> **WHAT THE EXERCISE ASKS**:
After finding the line with "tetragonal Cd1 Cu2" in the data below, set down exactly each line through the one with "tetragonal Al3 Au5", inclusive, and stop there.

> **DATA FOR PROCESSING**:
Calculated properties

CuMo8 (I4/mmm), +1.5% uniaxial strain along [110] | r2SCAN | cell length a: 9.388 Å | length of lattice vector c: 3.138 Å | crystallographic density D_x: 9.984 g cm⁻³ | average distance from each atom to its closest neighbor: 2.676 Å | minimum first-shell coordination distance d_min of Cu: 2.705 Å | maximum first-shell bond length around copper: 2.736 Å
monoclinic ordered Ge₀.₇₅Sn₀.₂₅C (Pm) | r2SCAN | heat of formation: 0.9 eV atom⁻¹
Pd2GaPb3 (Fmm2) | optPBE-vdW | heat of formation: -0.2 eV atom⁻¹
rhombohedral Mn1 Sb4 Se8 (R3̄m), (0001) in-plane biaxial strain of +1.6% | SevenNet-l3i5 (machine-learned potential) | V/N: 27 A^3/atom
MnWP2 (P63/mmc) | LDA (remark: doubtful) | electron spin polarization in an energy window around E_F: -14.49 %
tetragonal Ga2 S2 Te1 (I4₁md) | PBEsol (remark: doubtful) | directional harmonic mean hole mass ⟨1/m_h*⟩⁻¹: 0.491 mₑ
hexagonal Mo2 N1 W1 (P6₃/mmc) | SevenNet-0 (machine-learned potential) | V/N: 13 A^3/atom
tetragonal Ba5 O1 P2 Se1 (P4/mmm) | PBEsol | bulk modulus B_0: 42 GPa
Y4AgAuZn2 (Pmm2) | r2SCAN | calculated energy gap: 0.0 eV
rhombohedral La1 Na1 O6 Zr2 (R3), -2.25% strain along the [11̄00] axis, no transverse cell relaxation | r2SCAN | calculated minimum direct energy gap: 4.599 eV
Cs2KVBr6 (Fm-3m) | TM | total magnetic moment per atom: 0.2 Bohr magnetons per atom
trigonal Al3 In3 N5 Sb1 (P3m1) | LDA (remark: doubtful: it includes the strain energy of another functional's geometry) | heat of formation: -0.7 eV atom⁻¹
monoclinic C₁₂H₄Cl₄S₄ (P2₁/c), pressurized to 4 GPa | DD-RSH-CAM | calculated minimum direct energy gap: 4.147 eV
tetragonal Cd1 Cu2 Y2 (P4/mbm) | PBEsol | calculated energy gap: 0.0 eV
tetragonal Al3 Au5 (P4/mmm) | r2SCAN | cell length a: 3.400 Å | length of lattice vector c: 11.36 Å | crystallographic density D_x: 13.47 g cm⁻³ | average distance from each atom to its closest neighbor: 2.719 Å
cubic strontium cobalt tungstate (Fm3̄m), (001) in-plane biaxial strain of +1.6% | PBEsol | V/N: 12 A^3/atom; vs lab value: unstrained Sr2CoWO6 (P21/c): volume 12.39 Å³/atom (diffraction)
RbH3Cu2S2O10 (C2/m) | r2SCAN (remark: not the ground state) | heat of formation: -1.4 eV atom⁻¹
InGaAl8As4P6 (Pm), +1.5% biaxial strain in the (001) plane | WC | directional harmonic mean hole mass ⟨1/m_h*⟩⁻¹: 0.276 mₑ
Zr6RuO (P-1) | SOGGA (remark: doubtful: it includes the strain energy of another functional's geometry) | heat of formation: -0.8 eV atom⁻¹
tetragonal zirconium germanate (I4₁/amd), constrained to the UGeO₄ lattice | HSE06 | calculated energy gap: 5.3 eV
rhombohedral Bi2 Fe1 O6 Ti1 (R3̄), (0001) biaxial strain, ε_∥ = +3%, ε_⊥ = 0 | PBEsol | max. atomic spin moment m_s: 3.582 μB | ΔE vs. the undeformed cell: 19.49 meV per atom | avg. in-plane stress (+ = tension): 8.568 GPa
tetragonal Cu2 Ge1 Se4 Zn1 (I4̄) | PET-OMat-S (machine-learned potential) | bulk modulus B_0: 61 GPa
monoclinic As5 Ga6 P1 (C2), +2% uniaxial deformation along [100] | HSE06 | V/N: 23 A^3/atom
monoclinic Al1 Cl6 Sb1 (C2/m), (010) in-plane biaxial strain of +0.5% | CHGNet 0.3.0+D3(BJ) (machine-learned potential) | ΔE vs. the undeformed cell: 0.069 meV per atom | avg. in-plane stress (+ = tension): 0.079 GPa
V4CoNi3Si4 (Pmm2) | HSE06 | density of states N(E) averaged over approximately E_F ± 0.4 eV: 0.305 states/eV per atom
trigonal Cu1 F6 Ge1 (P3̄) | PBEsol (remark: doubtful) | electron spin polarization in an energy window around E_F: -37.88 % | max. atomic spin moment m_s: 0.650 μB | E − E(R3̄ ordering): 157.2 meV per atom
monoclinic Ag1 Cu1 Mg1 Zn6 (Cm), (010) in-plane biaxial strain of -0.75% | SevenNet-l3i5 (machine-learned potential) | V/N: 15 A^3/atom
TiZrO4 (C2/m), +3% uniaxial strain along [001], other dimensions held | r2SCAN (remark: doubtful) | conduction-band effective mass: 3.02 mₑ
tetragonal Al5 Co1 Mn4 (P4/mmm), (001) biaxial strain, ε_∥ = +1%, ε_⊥ = 0 | r2SCAN | density of states N(E) averaged over approximately E_F ± 0.2 eV: 0.494 states/eV per atom | electron spin polarization in an energy window around E_F: -34.29 % | max. atomic spin moment m_s: 2.906 μB | ΔE vs. the undeformed cell: 2.492 meV per atom | avg. in-plane stress (+ = tension): 2.886 GPa
orthorhombic ordered Cs₀.₅Rb₁.₅PBr₅ (Pmm2), pressurized to 1.5 GPa | r2SCAN+D3(BJ) | directional harmonic mean hole mass ⟨1/m_h*⟩⁻¹: 1.418 mₑ
orthorhombic Cs3 F1 H2 (Cmcm) | PBEsol | strong optical absorption onset E_onset at 10 μm⁻¹: 3.459 eV | reflectance at 589 nm: 9.994 % | index of refraction at 589 nm: 1.925 | optical extinction coefficient at a wavelength of 589 nm: 0.000 | index of refraction at 193 nm: 1.697 | optical extinction coefficient at a wavelength of 193 nm: 0.654
hexagonal Al1 Hf1 Ni1 Pd1 (P6̄m2) | SevenNet-0 (machine-learned potential) | bulk modulus B_0: 159 GPa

> **REPLY**:
tetragonal Cd1 Cu2 Y2 (P4/mbm) | PBEsol | calculated energy gap: 0.0 eV
tetragonal Al3 Au5 (P4/mmm) | r2SCAN | cell length a: 3.400 Å | length of lattice vector c: 11.36 Å | crystallographic density D_x: 13.47 g cm⁻³ | average distance from each atom to its closest neighbor: 2.719 Å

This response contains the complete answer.